[Text for analysis — start]

| name | postmortem-writer |
| description | Creates comprehensive post-incident documents with timeline, root cause analysis, contributing factors, action items, and ownership. Follows SRE best practices for blameless postmortems. Use for "postmortem", "incident review", "RCA", or "post-incident". |
Postmortem Writer
Document incidents for learning and improvement.
Postmortem Template
# Postmortem: API Outage - Database Connection Pool Exhausted
**Date:** 2024-01-15
**Authors:** Jane Doe (On-call), John Smith (DBA)
**Status:** Complete
**Severity:** P1 (Critical)
## Summary
On January 15, 2024, our API experienced a complete outage for 25 minutes (14:32 - 14:57 UTC) affecting 100% of users. The root cause was database connection pool exhaustion triggered by a connection leak introduced in deployment v2.3.4.
**Impact:**
- Duration: 25 minutes
- Users affected: ~50,000
- Requests failed: ~125,000
- Revenue impact: ~$15,000
## Timeline (All times UTC)

[Text for analysis — finish]

## Activity
Check these three statements against the postmortem template text and answer yes or no for each, quoting the words that decide it: (a) The outage affected only some of the users. (b) The connection leak was introduced in deployment v2.3.4. (c) The severity is given as P2.

[Records supplied — start]

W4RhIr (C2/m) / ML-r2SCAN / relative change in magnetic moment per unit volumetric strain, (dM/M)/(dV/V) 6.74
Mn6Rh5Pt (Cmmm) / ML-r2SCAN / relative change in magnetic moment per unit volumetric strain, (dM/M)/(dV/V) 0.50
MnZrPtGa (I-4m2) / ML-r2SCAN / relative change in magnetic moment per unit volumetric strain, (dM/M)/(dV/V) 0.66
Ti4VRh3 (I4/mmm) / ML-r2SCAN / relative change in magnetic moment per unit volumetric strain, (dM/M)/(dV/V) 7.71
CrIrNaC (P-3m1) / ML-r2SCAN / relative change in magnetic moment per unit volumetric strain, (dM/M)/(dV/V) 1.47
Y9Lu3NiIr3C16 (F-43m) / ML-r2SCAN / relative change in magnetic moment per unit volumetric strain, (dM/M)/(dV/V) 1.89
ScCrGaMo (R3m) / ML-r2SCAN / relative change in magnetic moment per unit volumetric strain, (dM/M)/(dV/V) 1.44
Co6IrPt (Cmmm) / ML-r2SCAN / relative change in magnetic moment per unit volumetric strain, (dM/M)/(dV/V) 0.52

[Records supplied — finish]
[Records supplied — start]

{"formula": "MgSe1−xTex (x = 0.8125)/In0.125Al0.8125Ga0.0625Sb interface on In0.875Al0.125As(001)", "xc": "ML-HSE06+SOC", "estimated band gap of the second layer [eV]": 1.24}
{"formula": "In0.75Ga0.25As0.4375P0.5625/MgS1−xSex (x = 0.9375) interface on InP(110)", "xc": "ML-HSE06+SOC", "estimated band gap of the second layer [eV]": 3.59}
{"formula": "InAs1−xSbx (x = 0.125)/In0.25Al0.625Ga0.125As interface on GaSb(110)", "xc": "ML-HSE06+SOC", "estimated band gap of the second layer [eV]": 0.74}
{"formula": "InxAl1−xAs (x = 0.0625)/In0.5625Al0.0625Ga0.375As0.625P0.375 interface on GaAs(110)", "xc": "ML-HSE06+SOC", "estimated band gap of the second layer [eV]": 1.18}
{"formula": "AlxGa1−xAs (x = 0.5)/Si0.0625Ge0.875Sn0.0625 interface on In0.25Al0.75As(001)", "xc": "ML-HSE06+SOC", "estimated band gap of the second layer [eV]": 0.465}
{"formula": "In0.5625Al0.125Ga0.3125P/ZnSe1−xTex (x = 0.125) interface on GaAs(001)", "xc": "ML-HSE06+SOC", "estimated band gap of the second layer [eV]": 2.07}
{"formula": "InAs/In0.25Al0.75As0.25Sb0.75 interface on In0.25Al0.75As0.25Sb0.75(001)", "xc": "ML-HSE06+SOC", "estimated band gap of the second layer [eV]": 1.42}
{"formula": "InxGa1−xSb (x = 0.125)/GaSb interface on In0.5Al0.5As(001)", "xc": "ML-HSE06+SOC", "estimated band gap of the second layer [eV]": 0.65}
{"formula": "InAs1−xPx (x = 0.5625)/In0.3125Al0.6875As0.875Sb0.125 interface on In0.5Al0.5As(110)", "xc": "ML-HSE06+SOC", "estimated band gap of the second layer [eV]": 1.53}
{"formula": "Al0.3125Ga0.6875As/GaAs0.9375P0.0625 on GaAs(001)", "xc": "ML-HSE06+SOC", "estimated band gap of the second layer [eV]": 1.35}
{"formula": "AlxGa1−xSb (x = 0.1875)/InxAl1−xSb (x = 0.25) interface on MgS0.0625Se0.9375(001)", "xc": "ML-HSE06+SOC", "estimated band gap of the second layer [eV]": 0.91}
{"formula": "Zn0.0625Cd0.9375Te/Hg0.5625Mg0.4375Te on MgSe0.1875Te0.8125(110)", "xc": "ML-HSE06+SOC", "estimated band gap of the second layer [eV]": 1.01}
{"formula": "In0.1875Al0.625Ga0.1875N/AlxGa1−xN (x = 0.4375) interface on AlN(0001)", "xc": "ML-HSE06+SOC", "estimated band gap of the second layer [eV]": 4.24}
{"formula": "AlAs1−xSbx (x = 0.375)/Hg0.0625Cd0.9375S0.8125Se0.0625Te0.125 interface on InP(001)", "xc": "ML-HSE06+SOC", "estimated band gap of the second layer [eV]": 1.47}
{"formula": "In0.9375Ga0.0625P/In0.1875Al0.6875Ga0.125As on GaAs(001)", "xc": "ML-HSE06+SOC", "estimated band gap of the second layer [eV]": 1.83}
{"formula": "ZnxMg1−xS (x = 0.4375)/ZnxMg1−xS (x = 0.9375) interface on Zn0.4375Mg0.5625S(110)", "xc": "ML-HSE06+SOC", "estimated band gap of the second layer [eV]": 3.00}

[Records supplied — finish]

## Written answer
(a) No: "affecting 100% of users"
(b) Yes: "a connection leak introduced in deployment v2.3.4"
(c) No: "P1 (Critical)"